Speaker
Description
Improved Search for Tensor Interactions in Nuclear Beta Decay
X. Fléchard$^1$, R. Garreau$^1$, T.E. Haugen$^2$, L. Hayen$^1$, M. Kanafani$^1$, S. Leblond$^3$, E. Liénard$^1$, X. Mougeot$^3$, O. Naviliat-Cuncic$^{1,2,4}$, A. Rani$^1$, J-C. Thomas$^5$, S. Vanlangendonck$^6$
$^1$Université de Caen Normandie, ENSICAEN, CNRS/IN2P3, LPC Caen UMR6534, F-14000 Caen, France
$^2$Facility for Rare Isotope Beams and Department of Physics and Astronomy, Michigan State University, East Lansing 48824 MI, USA
$^3$Université Paris-Saclay, CEA, List, Laboratoire National Henri Becquerel (LNE-LNHB), 91120 Palaiseau, France
$^4$International Laboratory for Nuclear Physics and Nuclear Astrophysics, MSU-CNRS, East Lansing, MI, USA
$^5$Grand Accélérateur National d’Ions Lourds (GANIL), CEA/DRF-CNRS/IN2P3, Caen, France
$^6$KU Leuven, Instituut voor Kern- en Stralingsfysica, Celestijnenlaan 200D, Leuven, B-3001, Belgium
Precision measurements in nuclear beta decay are sensitive probes to search for New Physics in the electroweak sector. In particular, the measurement of the beta-particle energy spectrum gives direct access to the Fierz interference term, the most sensitive parameter to search for phenomenological scalar or tensor couplings involving left-handed neutrinos.

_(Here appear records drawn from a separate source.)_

Relaxed structures: Sr2As

In Sr2As, one As atom in 10 was replaced by P, Ge or Bi. All runs used one cell of 30 atoms, in which the atoms and the lattice relaxed.

Sr2As (I4/mmm), relaxed in r2SCAN:
{"group": "I4/mmm", "cell": {"a": 4.843, "c": 16.861}, "sites": [["As", "4e", 0, 0, 0.3663], ["Sr", "4c", 0, 0.5, 0], ["Sr", "4e", 0, 0, 0.181]]}

Sr2As (I4/mmm), relaxed in PBEsol0:
{"group": "I4/mmm", "cell": {"a": 4.787, "c": 16.716}, "sites": [["As", "4e", 0, 0, 0.3665], ["Sr", "4c", 0, 0.5, 0], ["Sr", "4e", 0, 0, 0.181]]}

P substituting for As in Sr2As (I4/mmm), 1 in 10, relaxed in r2SCAN:
{"group": "I4", "cell": {"a": 10.811, "c": 16.826}, "sites": [["As", "2a", 0, 0, 0.4334], ["As", "8c", 0.1002, 0.3, 0.6662], ["As", "8c", 0.1005, 0.3, 0.9339], ["P", "2a", 0, 0, 0.1676], ["Sr", "2a", 0, 0, 0.6193], ["Sr", "2a", 0, 0, 0.9842], ["Sr", "4b", 0, 0.5, 0.3004], ["Sr", "8c", 0.0993, 0.2987, 0.4807], ["Sr", "8c", 0.0995, 0.8013, 0.298], ["Sr", "8c", 0.0996, 0.3, 0.1191], ["Sr", "8c", 0.1002, 0.8002, 0.8008]]}

P substituting for As in Sr2As (I4/mmm), 1 in 10, relaxed in PBEsol:
{"group": "I4", "cell": {"a": 10.659, "c": 16.647}, "sites": [["As", "2a", 0, 0, 0.4328], ["As", "8c", 0.1, 0.3, 0.6667], ["As", "8c", 0.1006, 0.3, 0.9335], ["P", "2a", 0, 0, 0.1683], ["Sr", "2a", 0, 0, 0.6189], ["Sr", "2a", 0, 0, 0.985], ["Sr", "4b", 0, 0.5, 0.3007], ["Sr", "8c", 0.0993, 0.2985, 0.4811], ["Sr", "8c", 0.0994, 0.8014, 0.2976], ["Sr", "8c", 0.0995, 0.3001, 0.1186], ["Sr", "8c", 0.1002, 0.8002, 0.801]]}

P substituting for As in Sr2As (I4/mmm), 1 in 10, relaxed in PBEsol0:
{"group": "I4", "cell": {"a": 10.691, "c": 16.682}, "sites": [["As", "2a", 0, 0, 0.4334], ["As", "8c", 0.1002, 0.3, 0.6663], ["As", "8c", 0.1005, 0.3001, 0.9338], ["P", "2a", 0, 0, 0.1678], ["Sr", "2a", 0, 0, 0.6194], ["Sr", "2a", 0, 0, 0.984], ["Sr", "4b", 0, 0.5, 0.3001], ["Sr", "8c", 0.099, 0.2989, 0.4806], ["Sr", "8c", 0.0995, 0.8013, 0.2982], ["Sr", "8c", 0.0997, 0.2994, 0.1192], ["Sr", "8c", 0.1002, 0.8003, 0.8008]]}

Ge substituting for As in Sr2As (I4/mmm), 1 in 10, spin-polarized, relaxed in r2SCAN:
{"group": "I4", "cell": {"a": 10.801, "c": 16.951}, "sites": [["As", "2a", 0, 0, 0.8353], ["As", "8c", 0.0975, 0.2984, 0.0677], ["As", "8c", 0.0994, 0.3022, 0.3325], ["Ge", "2a", 0, 0, 0.568], ["Sr", "2a", 0, 0, 0.0195], ["Sr", "2a", 0, 0, 0.3817], ["Sr", "4b", 0, 0.5, 0.197], ["Sr", "8c", 0.0965, 0.3016, 0.8821], ["Sr", "8c", 0.0993, 0.8009, 0.7], ["Sr", "8c", 0.1004, 0.2936, 0.5173], ["Sr", "8c", 0.1011, 0.8007, 0.2008]]}

Ge substituting for As in Sr2As (I4/mmm), 1 in 10, spin-polarized, relaxed in PBEsol:
{"group": "I4", "cell": {"a": 10.674, "c": 16.725}, "sites": [["As", "2a", 0, 0, 0.4346], ["As", "8c", 0.0971, 0.2983, 0.6679], ["As", "8c", 0.0998, 0.3022, 0.9321], ["Ge", "2a", 0, 0, 0.1674], ["Sr", "2a", 0, 0, 0.6199], ["Sr", "2a", 0, 0, 0.9818], ["Sr", "4b", 0, 0.5, 0.2984], ["Sr", "8c", 0.0975, 0.3002, 0.4822], ["Sr", "8c", 0.0989, 0.8007, 0.2992], ["Sr", "8c", 0.0999, 0.2951, 0.1177], ["Sr", "8c", 0.1016, 0.8002, 0.8008]]}

Bi substituting for As in Sr2As (I4/mmm), 1 in 10, relaxed in r2SCAN:
{"group": "I4", "cell": {"a": 10.892, "c": 16.987}, "sites": [["As", "2a", 0, 0, 0.4346], ["As", "8c", 0.0981, 0.3, 0.6665], ["As", "8c", 0.0982, 0.2999, 0.9332], ["Bi", "2a", 0, 0, 0.1629], ["Sr", "2a", 0, 0, 0.618], ["Sr", "2a", 0, 0, 0.9721], ["Sr", "4b", 0, 0.5, 0.3007], ["Sr", "8c", 0.1003, 0.7997, 0.7975], ["Sr", "8c", 0.1008, 0.7965, 0.3052], ["Sr", "8c", 0.1014, 0.3055, 0.1186], ["Sr", "8c", 0.1048, 0.3026, 0.4818]]}

Bi substituting for As in Sr2As (I4/mmm), 1 in 10, relaxed in PBEsol:
{"group": "I4", "cell": {"a": 10.739, "c": 16.808}, "sites": [["As", "2a", 0, 0, 0.4343], ["As", "8c", 0.0979, 0.2998, 0.9326], ["As", "8c", 0.0987, 0.3001, 0.667], ["Bi", "2a", 0, 0, 0.1632], ["Sr", "2a", 0, 0, 0.6174], ["Sr", "2a", 0, 0, 0.9722], ["Sr", "4b", 0, 0.5, 0.3003], ["Sr", "8c", 0.1004, 0.7997, 0.7973], ["Sr", "8c", 0.1009, 0.7966, 0.3057], ["Sr", "8c", 0.1017, 0.3054, 0.1181], ["Sr", "8c", 0.1048, 0.303, 0.4824]]}

Bi substituting for As in Sr2As (I4/mmm), 1 in 10, relaxed in PBEsol0:
{"group": "I4", "cell": {"a": 10.765, "c": 16.833}, "sites": [["As", "2a", 0, 0, 0.4342], ["As", "8c", 0.0983, 0.2997, 0.9329], ["As", "8c", 0.0984, 0.3001, 0.6668], ["Bi", "2a", 0, 0, 0.1629], ["Sr", "2a", 0, 0, 0.6182], ["Sr", "2a", 0, 0, 0.9725], ["Sr", "4b", 0, 0.5, 0.3009], ["Sr", "8c", 0.1005, 0.7997, 0.7979], ["Sr", "8c", 0.1007, 0.7966, 0.3046], ["Sr", "8c", 0.1013, 0.3058, 0.1185], ["Sr", "8c", 0.1049, 0.3021, 0.4818]]}
Relaxed structures: TiPtS2Se2

A uniaxial stress strained TiPtS2Se2 along [1-100]. Positive strain is tensile. The atoms and the rest of the lattice relaxed, so that the only stress is the imposed one.

TiPtS2Se2 (P3m1), relaxed in r2SCAN+D3(BJ) (our DFT code):
{"group": "P3m1", "cell": {"a": 3.556, "c": 11.289}, "sites": [["Pt", "1a", 0, 0, 0.4883], ["S", "1b", "1/3", "2/3", 0.1299], ["S", "1c", "2/3", "1/3", 0.3784], ["Se", "1b", "1/3", "2/3", 0.6101], ["Se", "1c", "2/3", "1/3", 0.8776], ["Ti", "1a", 0, 0, 0.0157]]}

TiPtS2Se2 (P3m1), relaxed in rVV10 (our DFT code):
{"group": "P3m1", "cell": {"a": 3.621, "c": 11.205}, "sites": [["Pt", "1a", 0, 0, 0.4891], ["S", "1b", "1/3", "2/3", 0.1305], ["S", "1c", "2/3", "1/3", 0.3762], ["Se", "1b", "1/3", "2/3", 0.6146], ["Se", "1c", "2/3", "1/3", 0.8739], ["Ti", "1a", 0, 0, 0.0157]]}

TiPtS2Se2 (P3m1), relaxed in HSE06+D3(BJ) (our DFT code):
{"group": "P3m1", "cell": {"a": 3.517, "c": 10.775}, "sites": [["Pt", "1a", 0, 0, 0.4897], ["S", "1b", "1/3", "2/3", 0.1339], ["S", "1c", "2/3", "1/3", 0.3753], ["Se", "1b", "1/3", "2/3", 0.6164], ["Se", "1c", "2/3", "1/3", 0.8706], ["Ti", "1a", 0, 0, 0.0141]]}

TiPtS2Se2 (P3m1), relaxed in optB88-vdW (CP2K):
{"group": "P3m1", "cell": {"a": 3.59, "c": 11.33}, "sites": [["Pt", "1a", 0, 0, 0.486], ["S", "1b", "1/3", "2/3", 0.1318], ["S", "1c", "2/3", "1/3", 0.3748], ["Se", "1b", "1/3", "2/3", 0.6114], ["Se", "1c", "2/3", "1/3", 0.8781], ["Ti", "1a", 0, 0, 0.0179]]}

TiPtS2Se2 (P3m1), -1% uniaxial strain along [1-100], relaxed in r2SCAN+D3(BJ) (our DFT code):
{"group": "Cm", "cell": {"a": 6.098, "b": 3.565, "c": 11.332, "beta": 90.33}, "sites": [["Pt", "2a", 0.4996, 0.5, 0.5118], ["S", "2a", 0.1661, 0.5, 0.622], ["S", "2a", 0.3332, 0, 0.87], ["Se", "2a", 0.1679, 0.5, 0.1223], ["Se", "2a", 0.3332, 0, 0.3897], ["Ti", "2a", 0.5, 0.5, 0.9843]]}

TiPtS2Se2 (P3m1), -1% uniaxial strain along [1-100], relaxed in rVV10 (our DFT code):
{"group": "Cm", "cell": {"a": 6.21, "b": 3.631, "c": 11.26, "beta": 90.32}, "sites": [["Pt", "2a", 0.4995, 0.5, 0.5112], ["S", "2a", 0.1661, 0.5, 0.6242], ["S", "2a", 0.3335, 0, 0.8693], ["Se", "2a", 0.1682, 0.5, 0.1257], ["Se", "2a", 0.3332, 0, 0.3855], ["Ti", "2a", 0.4995, 0.5, 0.9841]]}

TiPtS2Se2 (P3m1), -1% uniaxial strain along [1-100], relaxed in HSE06+D3(BJ) (our DFT code):
{"group": "Cm", "cell": {"a": 6.031, "b": 3.526, "c": 10.816, "beta": 90.33}, "sites": [["Pt", "2a", 0.4997, 0.5, 0.5105], ["S", "2a", 0.1661, 0.5, 0.6251], ["S", "2a", 0.3332, 0, 0.8659], ["Se", "2a", 0.1677, 0.5, 0.1291], ["Se", "2a", 0.3334, 0, 0.3835], ["Ti", "2a", 0.4999, 0.5, 0.9858]]}

TiPtS2Se2 (P3m1), -2% uniaxial strain along [1-100], relaxed in r2SCAN+D3(BJ) (our DFT code):
{"group": "Cm", "cell": {"a": 6.037, "b": 3.575, "c": 11.378, "beta": 90.73}, "sites": [["Pt", "2a", 0.499, 0.5, 0.5121], ["S", "2a", 0.1655, 0.5, 0.6224], ["S", "2a", 0.3331, 0, 0.8697], ["Se", "2a", 0.1693, 0.5, 0.122], ["Se", "2a", 0.3328, 0, 0.3897], ["Ti", "2a", 0.0003, 0, 0.9841]]}

TiPtS2Se2 (P3m1), -2% uniaxial strain along [1-100], relaxed in rVV10 (our DFT code):
{"group": "Cm", "cell": {"a": 6.147, "b": 3.639, "c": 11.319, "beta": 90.68}, "sites": [["Pt", "2a", 0.499, 0.5, 0.5116], ["S", "2a", 0.1655, 0.5, 0.6246], ["S", "2a", 0.3333, 0, 0.869], ["Se", "2a", 0.1695, 0.5, 0.1252], ["Se", "2a", 0.3328, 0, 0.3857], ["Ti", "2a", 0.4998, 0.5, 0.9838]]}

TiPtS2Se2 (P3m1), -2% uniaxial strain along [1-100], relaxed in HSE06+D3(BJ) (our DFT code):
{"group": "Cm", "cell": {"a": 5.97, "b": 3.536, "c": 10.855, "beta": 90.7}, "sites": [["Pt", "2a", 0.4993, 0.5, 0.5108], ["S", "2a", 0.1655, 0.5, 0.6255], ["S", "2a", 0.333, 0, 0.8656], ["Se", "2a", 0.169, 0.5, 0.1289], ["Se", "2a", 0.3334, 0, 0.3834], ["Ti", "2a", 0.4998, 0.5, 0.9857]]}

TiPtS2Se2 (P3m1), -3% uniaxial strain along [1-100], relaxed in r2SCAN+D3(BJ) (our DFT code):
{"group": "Cm", "cell": {"a": 5.975, "b": 3.584, "c": 11.424, "beta": 91.19}, "sites": [["Pt", "2a", 0.4984, 0.5, 0.5123], ["S", "2a", 0.165, 0.5, 0.6228], ["S", "2a", 0.3328, 0, 0.8695], ["Se", "2a", 0.1711, 0.5, 0.1218], ["Se", "2a", 0.332, 0, 0.3896], ["Ti", "2a", 0.0007, 0, 0.9839]]}

TiPtS2Se2 (P3m1), -3% uniaxial strain along [1-100], relaxed in rVV10 (our DFT code):
{"group": "Cm", "cell": {"a": 6.085, "b": 3.649, "c": 11.378, "beta": 91.1}, "sites": [["Pt", "2a", 0.4984, 0.5, 0.512], ["S", "2a", 0.1649, 0.5, 0.625], ["S", "2a", 0.3331, 0, 0.8688], ["Se", "2a", 0.171, 0.5, 0.1248], ["Se", "2a", 0.3322, 0, 0.3859], ["Ti", "2a", 0.0003, 0, 0.9835]]}

TiPtS2Se2 (P3m1), -3% uniaxial strain along [1-100], relaxed in HSE06+D3(BJ) (our DFT code):
{"group": "Cm", "cell": {"a": 5.909, "b": 3.546, "c": 10.89, "beta": 91.1}, "sites": [["Pt", "2a", 0.4989, 0.5, 0.5109], ["S", "2a", 0.1649, 0.5, 0.626], ["S", "2a", 0.3327, 0, 0.8654], ["Se", "2a", 0.1705, 0.5, 0.1288], ["Se", "2a", 0.3332, 0, 0.3832], ["Ti", "2a", 0.4998, 0.5, 0.9856]]}

TiPtS2Se2 (P3m1), -3% uniaxial strain along [1-100], relaxed in optB88-vdW (CP2K):
{"group": "Cm", "cell": {"a": 6.032, "b": 3.618, "c": 11.495, "beta": 91.2}, "sites": [["Pt", "2a", 0.4987, 0.5, 0.5148], ["S", "2a", 0.1654, 0.5, 0.6261], ["S", "2a", 0.3324, 0, 0.8678], ["Se", "2a", 0.1709, 0.5, 0.1208], ["Se", "2a", 0.3322, 0, 0.3887], ["Ti", "2a", 0.0004, 0, 0.9816]]}

TiPtS2Se2 (P3m1), -3% uniaxial strain along [1-100], other dimensions held, relaxed in r2SCAN+D3(BJ) (our DFT code):
{"group": "Cm", "cell": {"a": 5.975, "b": 3.556, "c": 11.285, "beta": 90.0}, "sites": [["Pt", "2a", 0.4994, 0.5, 0.4877], ["S", "2a", 0.1627, 0.5, 0.3756], ["S", "2a", 0.3357, 0, 0.1322], ["Se", "2a", 0.1656, 0.5, 0.8763], ["Se", "2a", 0.3367, 0, 0.6124], ["Ti", "2a", 0.4999, 0.5, 0.0158]]}

TiPtS2Se2 (P3m1), -3% uniaxial strain along [1-100], other dimensions held, relaxed in rVV10 (our DFT code):
{"group": "Cm", "cell": {"a": 6.084, "b": 3.621, "c": 11.205, "beta": 90.0}, "sites": [["Pt", "2a", 0.4988, 0.5, 0.4882], ["S", "2a", 0.1623, 0.5, 0.3733], ["S", "2a", 0.3363, 0, 0.1331], ["Se", "2a", 0.1666, 0.5, 0.8729], ["Se", "2a", 0.336, 0, 0.6165], ["Ti", "2a", 0, 0, 0.016]]}

TiPtS2Se2 (P3m1), -3% uniaxial strain along [1-100], other dimensions held, relaxed in HSE06+D3(BJ) (our DFT code):
{"group": "Cm", "cell": {"a": 5.909, "b": 3.517, "c": 10.773, "beta": 90.0}, "sites": [["Pt", "2a", 0.4993, 0.5, 0.489], ["S", "2a", 0.1624, 0.5, 0.3723], ["S", "2a", 0.3359, 0, 0.1363], ["Se", "2a", 0.1663, 0.5, 0.8696], ["Se", "2a", 0.3366, 0, 0.6185], ["Ti", "2a", 0.4995, 0.5, 0.0143]]}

The goal of the bSTILED (b: Search for Tensor Interactions in nucLear bEta Decay) project is to measure the beta energy spectrum in the pure Gamow-Teller transition of $^6$He and extract the Fierz interference term with a precision at the permil level. The choice of the 6He nucleus ensures that the theoretical description of the beta energy spectrum does not limit the sensitivity goal. Using a ${4 \pi}$ calorimetry technique with the $^6$He nuclei implanted in the bulk of a detector, or confined between two detectors, also fully suppress the main instrumental effect associated with electron backscattering. Within the first phase of the project, two experiments have been carried out at GANIL, one with a low-energy (25 keV) and the other with a high-energy (312 MeV) beam of $^6$He. The analysis of both experiments are in progress and should each provide competitive constraints on tensor couplings. The second phase of the project will rely on the careful study of the pros and cons of the two techniques in order to improve the most promising approach and achieve so a level of sensitivity beyond the reach of the LHC.